Bloomberg, 13 December 2005
President George W. Bush's strategy for transforming Iraq is threatened by the growth of sectarian militias that are undercutting Iraq's nascent national army and fueling ethnic violence, according to analysts and former U.S. officials.
The Defense Department's intelligence agency says there are dozens of loosely organized Shiite armies in southern Iraq, Kurdish militias in the north that function like a regular army, and as many as 20,000 Sunni fighters who are part of the violent insurgency in Iraq's four central provinces.
Bush insisted yesterday that Iraq was moving steadily toward political unity even amid violence and turmoil. Fears ``that Iraq could break apart and fall into civil war'' are unjustified, he said during a speech in Philadelphia.
Some analysts don't share his optimism. ``The situation continues to deteriorate,'' said Anthony Cordesman of the Washington-based Center for Strategic and International Studies. ``It's a matter of the militias, new political organizations, Shiite groups'' and Iraqi security forces becoming ``forces for revenge or reprisal.''
Bush yesterday acknowledged recent examples of such violence, including a Sunni political party that said its offices were bombed and at least 10 members killed after the party announced it was fielding candidates for the Dec. 15 vote; and the discovery of Iraqi prisons where, Bush said, Sunnis ``appeared to have been tortured and beaten.''
First Allegiance
Leslie Gelb, former assistant secretary of state and former president of the New York-based Council on Foreign Relations, said most of the militias pay first allegiance to their ethnic or tribal group.
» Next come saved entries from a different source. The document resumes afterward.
methods with dispersion agree on the sign, and span 0.18 eV, or 18% of r²SCAN+rVV10's value."}, {"quantity": "reaction energy with all the products on the surface, from the layer and the gas apart", "eV": {"r²SCAN+rVV10": -2.28, "optB88-vdW": -1.95, "rev-vdW-DF2": -1.78}, "agreement": "The slab's 3 methods with dispersion agree on the sign, and span 0.50 eV, or 22% of r²SCAN+rVV10's value."}], "states": [{"state": "the reaction's top", "energy_eV": -2.12, "lengths_Å": {"Hf157–Cl158": 3.41, "Hf157–Cu105": 3.3, "Cl158–Cu105": 2.32}, "height_of_its_Hf_above_the_undisturbed_layer's_highest_heavy_atom_Å": -0.7, "bonded_neighbours_Å": {"Cu105": "Cl158 2.32, 9 Cu at 2.45 to 2.61, Hf157 3.30", "Hf157": "O127 1.90, Cl160 2.37, Cl161 2.38, Cl159 2.58, Cu101 2.72, Cu102 3.30, Cu105 3.30", "Cl158": "Cu105 2.32, Cu107 2.38"}, "bader_charges_e": {"Cu105": 0.1, "Hf157": 2.36, "Cl158": -0.59}, "work_function_eV": 4.21, "dipole_e_Å": 0.61}, {"state": "the products on the surface", "energy_eV": -2.28, "lengths_Å": {"Hf157–Cl158": 4.93, "Hf157–Cu105": 4.41, "Cl158–Cu105": 2.38}, "height_of_its_Hf_above_the_undisturbed_layer's_highest_heavy_atom_Å": -0.8, "bonded_neighbours_Å": {"Cu105": "Cl158 2.38, 9 Cu at 2.48 to 2.60", "Hf157": "O127 1.91, Cl161 2.35, Cl160 2.37, Cl159 2.65, Cu97 2.72, Cu101 2.94, Cu96 3.13", "Cl158": "Cu107 2.32, Cu105 2.38, Cu106 2.58"}, "bader_charges_e": {"Cu105": 0.15, "Hf157": 2.31, "Cl158": -0.57}, "work_function_eV": 4.14, "dipole_e_Å": 0.66}], "positions_Å": {"the reaction's top": "Cu101 0.70 8.80 12.05; Cu102 2.83 10.07 12.20; Cu105 2.82 7.59 12.18; Cu107 5.06 6.25 12.15; O127 -0.22 7.50 14.95; Hf157 1.13 8.82 14.73; Cl158 4.01 7.11 14.11; Cl159 2.91 10.67 14.47; Cl160 -0.41 10.53 15.30; Cl161 2.22 8.29 16.77"}, "notes_on_the_results": {"doubts": ["The search moved inhibitors by up to 1.6 Å across the face, and the energies include that. No barrier to those moves was calculated, so the layer may block more than this shows."]}}], "not_searched": ["No further reaction was searched, since in the learned potential the precursor reacts freely with the face itself."], "rates": {"celsius": [150, 250, 350], "gas_pressure_Pa": 10, "log10_collisions_with_a_site_per_second": [4.2, 4.1, 4.1], "the_whole_molecule": {"vibrations": "estimated", "entropy_of_adsorption_J_per_mol_K_at_250_C_and_1_bar": -171, "desorption": {"log10_prefactor_per_second_at_250_C": 16.8, "arrhenius_activation_energy_eV_at_250_C": {"r²SCAN+rVV10": 2.47, "rev-vdW-DF2": 2.05, "optB88-vdW": 2.24}, "log10_rate_constant_per_second": {"r²SCAN+rVV10": [-12.6, -7.0, -3.2], "rev-vdW-DF2": [-7.6, -2.9, 0.3], "optB88-vdW": [-9.9, -4.8, -1.3], "spread": [5.0, 4.1, 3.5]}}, "log10_share_of_sites_taken_if_it_did_not_react": {"r²SCAN+rVV10": [0.0, 0.0, 0.0], "rev-vdW-DF2": [0.0, 0.0, 0.0], "optB88-vdW": [0.0, 0.0, 0.0], "spread": [0.0, 0.0, 0.0]}}, "reactions": [{"equation": "HfCl₄ → HfCl₃* + Cl*", "note": "By r²SCAN+rVV10 at 150 °C its product mostly falls back, so its rate rests on the assumed further step, and would be higher if that is quicker, as when its parts move apart on the metal or one of them desorbs.", "vibrations": "from the clean face and estimated", "over_its_transition_state_from_the_bound_molecule": {"log10_prefactor_per_second_at_250_C": 13.1, "arrhenius_activation_energy_eV_at_250_C": {"r²SCAN+rVV10": 0.46, "rev-vdW-DF2": 0.45, "optB88-vdW": 0.46}, "log10_rate_constant_per_second": {"r²SCAN+rVV10": [7.6, 8.7, 9.4], "rev-vdW-DF2": [7.8, 8.8, 9.5], "optB88-vdW": [7.7, 8.7, 9.4], "spread": [0.2, 0.1, 0.1]}}, "log10_reverse_rate_constant_per_second": {"r²SCAN+rVV10": [10.3, 10.7, 10.9], "rev-vdW-DF2": [11.4, 11.5, 11.6], "optB88-vdW": [11.6, 11.7, 11.8], "spread": [1.3, 1.0, 0.9]}, "log10_rate_of_first_reaching_its_product_per_site_per_second": {"r²SCAN+rVV10": [4.2, 4.1, 4.1], "rev-vdW-DF2": [4.2, 4.1, 4.1], "optB88-vdW": [4.2, 4.1, 4.1], "spread": [0.0, 0.0, 0.0]}, "log10_rate_per_site_per_second": {"r²SCAN+rVV10": [-2.7, -2.0, -1.5], "rev-vdW-DF2": [-3.6, -2.7, -2.1], "optB88-vdW": [-3.9, -3.0, -2.4], "spread": [1.2, 1.0, 0.9]}}]}}, "run_times": ["annealing of the layer with the learned potential PET-MAD and D3(BJ), 2 runs (156 to 164 atoms): 412 to 886 s each on 16 vCPUs (AMD EPYC).", "search for the precursor's poses on the layer with the learned potential PET-MAD and D3(BJ), 2 runs (161 to 169 atoms): 593 to 610 s each on 16 vCPUs (AMD EPYC).", "search for the precursor's reaction in the layer with the learned potential PET-MAD and D3(BJ), 4 runs (161 to 169 atoms): 2,670 to 5,157 s each on 16 vCPUs (AMD EPYC).", "r²SCAN+rVV10 relaxation of a molecule in the DFT code, with the learned potential PET-MAD choosing the steps, 2 runs (5 to 12 atoms): 19 to 43 s each on 8 vCPUs (AMD EPYC).", "r²SCAN+rVV10 single point of a molecule in the DFT code, with a search for lower electronic states, 2 runs (5 to 12 atoms): 35 to 59 s each on 8 vCPUs (AMD EPYC).", "r²SCAN+rVV10 relaxation, with the learned potential PET-MAD choosing the steps, 11 runs (156 to 169 atoms): 178 to 990 s each on 16 vCPUs (AMD EPYC, Intel Xeon).", "anneals by molecular dynamics, and relaxations with a learned potential, and not DFT, 6 runs (161 to 169 atoms): 70 to 229 s each on one shared H100.", "r²SCAN+rVV10 single point, with a search for lower electronic states, 8 runs (156 to 169 atoms): 866 to 5,954 s each on 16 vCPUs (AMD EPYC, Intel Xeon).", "r²SCAN+rVV10 search for a saddle in the DFT code, with the learned potential PET-MAD choosing the steps, 5 runs (161 to 169 atoms): 345 to 1,420 s each on 16 vCPUs (AMD EPYC, Intel Xeon).", "a run of the DFT code that needed more memory, 17 runs (169 atoms): 651 to 5,329 s each on 16 vCPUs (AMD EPYC, Intel Xeon).", "r²SCAN+rVV10 single point, with a search for lower electronic states, 5 runs (169 atoms): 709 to 2,526 s each on 32 vCPUs (AMD EPYC, Intel Xeon).", "r²SCAN+rVV10 held relaxation, with the learned potential PET-MAD choosing the steps, 2 runs (169 atoms): 551 to 1,098 s each on 16 vCPUs (Intel Xeon).", "rev-vdW-DF2 single point, with a search for lower electronic states, 7 runs (156 to 169 atoms): 598 to 3,298 s each on 16 vCPUs (AMD EPYC, Intel Xeon).", "optB88-vdW single point, with a search for lower electronic states, 7 runs (156 to 169 atoms): 529 to 3,257 s each on 16 vCPUs (AMD EPYC, Intel Xeon).", "rev-vdW-DF2 single point of a molecule in the DFT code, with a search for lower electronic states, 2 runs (5 to 12 atoms): 25 to 40 s each on 8 vCPUs (AMD EPYC).", "optB88-vdW single point of a molecule in the DFT code, with a search for lower electronic states, 2 runs (5 to 12 atoms): 25 to 40 s each on 8 vCPUs (AMD EPYC).", "rev-vdW-DF2 single point, with a search for lower electronic states, 6 runs (169 atoms): 482 to 1,563 s each on 32 vCPUs (AMD EPYC, Intel Xeon).", "optB88-vdW single point, with a search for lower electronic states, 6 runs (169 atoms): 384 to 857 s each on 32 vCPUs (AMD EPYC, Intel Xeon)."]}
0.6743], ["O", 0.9321, 0.4072, 0.693], ["Dy", 0.1746, 0.5522, 0.8043], ["Y", 0.723, 0.0289, 0.9352], ["Y", 0.3817, 0.5951, 0.8669], ["Dy", 0.8605, 0.8003, 0.7437], ["O", 0.1721, 0.7725, 0.7935], ["O", 0.5148, 0.5216, 0.964], ["O", 0.8838, 0.1292, 0.8498], ["Y", 0.9681, 0.6288, 0.6729], ["O", 0.0725, 0.9264, 0.8503], ["O", 0.418, 0.6295, 0.694], ["O", 0.8268, 0.654, 0.9619], ["O", 0.9448, 0.3665, 0.7907], ["O", 0.4933, 0.534, 0.9008], ["Dy", 0.8389, 0.8028, 0.866], ["Y", 0.1299, 0.161, 0.7359], ["O", 0.2088, 0.7729, 0.6935], ["O", 0.665, 0.8361, 0.6436], ["Y", 0.6384, 0.6551, 0.6727], ["O", 0.1397, 0.8081, 0.6403], ["O", 0.4229, 0.9877, 0.847], ["Y", 0.9387, 0.3628, 0.8618], ["O", 0.5189, 0.9973, 0.9631], ["O", 0.2392, 0.1768, 0.9027], ["O", 0.4103, 0.5367, 0.7931], ["O", 0.4919, 0.4856, 0.642], ["Dy", 0.3659, 0.3179, 0.6757], ["O", 0.0159, 0.5076, 0.6409], ["Dy", 0.8095, 0.4604, 0.9338], ["O", 0.382, 0.1383, 0.6991], ["O", 0.3156, 0.1492, 0.9635], ["O", 0.427, 0.9315, 0.7496], ["Dy", 0.6204, 0.454, 0.8698]]}, "definitions": "The barrier for holes is the channel's valence edge less the insulator's, and that for electrons is the insulator's conduction edge less the channel's. By our own rule, the glass's valence edge passes over one filled level for every 20 anions, which in oxides usually puts it 0.2 to 0.7 eV under the highest, and with nitrogen can put it further. Its conduction edge passes over up to as many empty levels that are spread over fewer than ten atoms.", "notes_on_the_results": {"caveats": ["Half or more of this design's stacks partly crystallised, so its mean barriers aren't those of a wholly amorphous insulator."]}, "run_times": ["r²SCAN and HSE06 on the channel's crystal in our DFT code (8 atoms): 8 s on 16 vCPUs (Intel Xeon).", "melt, quench and vibrations of the glass with PET-MAD, 6 runs (100 atoms): 1,323 to 1,391 s each on 4 vCPUs (AMD EPYC, Intel Xeon).", "r²SCAN relaxation of the glass in our DFT code, 6 runs (100 atoms): 88 to 778 s each on 16 vCPUs (AMD EPYC, Intel Xeon).", "levels of the glass in our DFT code, once with HSE06 and twice with dielectric-dependent PBE0, 6 runs (100 atoms): 237 to 447 s each on 16 vCPUs (AMD EPYC, Intel Xeon).", "melt and quench of the insulator on the channel with PET-MAD, 10 runs (275 atoms): 742 to 2,177 s each on 16 vCPUs (AMD EPYC, Intel Xeon).", "r²SCAN relaxation of the stack in our DFT code, 10 runs (371 atoms): 262 to 1,004 s each on 16 vCPUs (AMD EPYC, Intel Xeon)."]}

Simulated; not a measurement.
{"formula": "Sr5CaAg6", "space_group": "Immm", "property": "Bader charges", "method": {"name": "r²SCAN, with Bader's analysis of the density", "program": "our DFT code", "known_error": "In our tests on over 100 crystals, our DFT code's and VASP's mean charges of an element differed by 0.01 e in the median, and by about 0.3 e at most, in perchlorates, where our DFT code's match a calculation with all the electrons."}, "notes": ["A Bader charge is not an oxidation state: in a salt it's usually smaller, and in an alloy it also counts how the atoms share the space.", "Our own script averages the atoms' charges, and gives any maximum of the density on a bond between two like atoms of a non-metal or metalloid to those atoms.", "Electrons between the atoms, as in an electride, count as an atom's unless the density has a maximum there."], "values": {"mean_charges_e": {"Sr": 1.28, "Ca": 1.34, "Ag": -1.29}, "mean_basin_volumes_Å3": {"Sr": 21.3, "Ca": 15.9, "Ag": 37.3}}, "structure": {"cell": {"a": 5.479, "b": 7.696, "c": 16.41}, "sites": [["Sr", "2a", 0, 0, 0], ["Sr", "4i", 0, 0, 0.3311], ["Sr", "4j", 0.5, 0, 0.1645], ["Ca", "2d", 0.5, 0, 0.5], ["Ag", "4h", 0, 0.2302, 0.5], ["Ag", "8l", 0, 0.2606, 0.1617]], "relaxed_in": "r²SCAN", "starting_structure": "a calculated one from the Alexandria database"}, "ground_state": {"method": "r²SCAN", "program": "our DFT code", "energy_above_hull_meV_per_atom": 62, "magnetic_order": "none"}, "run_times": {"this_property": ["Our DFT code, r²SCAN single point with Bader charges (12 atoms, 243 k-points): 33 s on 4 vCPUs (AMD EPYC)."]}}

``It's not an Iraqi army,'' said Gelb, who visited Iraq for 10 days earlier this year. Kurds are loyal to Kurds, Shiite militias resembling ``mafia operations'' run the south, ``the central region has the insurgency, and Baghdad is all mixed up,'' he said.
Patrick Lang, former chief analyst for the Middle East at the Defense Intelligence Agency, said Iraq's different ethnic groups ``will not serve together'' in national army units.
``They tried it and it didn't work, and now they're going back to ethnically pure units,'' he said, citing Defense Department officials he declined to identify. Lang, a retired colonel in the Army's Green Berets, is now president of Global Resources Group, a Washington-based consulting firm.
`Tribal Issues'
Army Lieutenant Colonel Fred Wellman, a spokesman for the U.S. training command in Iraq, said the U.S. is building an army ``that represents all of Iraq'' and that ``there are no ethnically pure divisions, nor do we seek ethnically pure divisions.''
``Clearly there are real challenges with sectarianism and tribal issues'' in the Iraqi forces, Wellman said in a telephone interview from Baghdad. ``Every Iraqi has mixed loyalties, and they are overcoming it.''
Bush's speech yesterday was the third of four planned for delivery in advance of the Dec. 15 parliamentary election in Iraq to defend his strategy and outline what's ahead.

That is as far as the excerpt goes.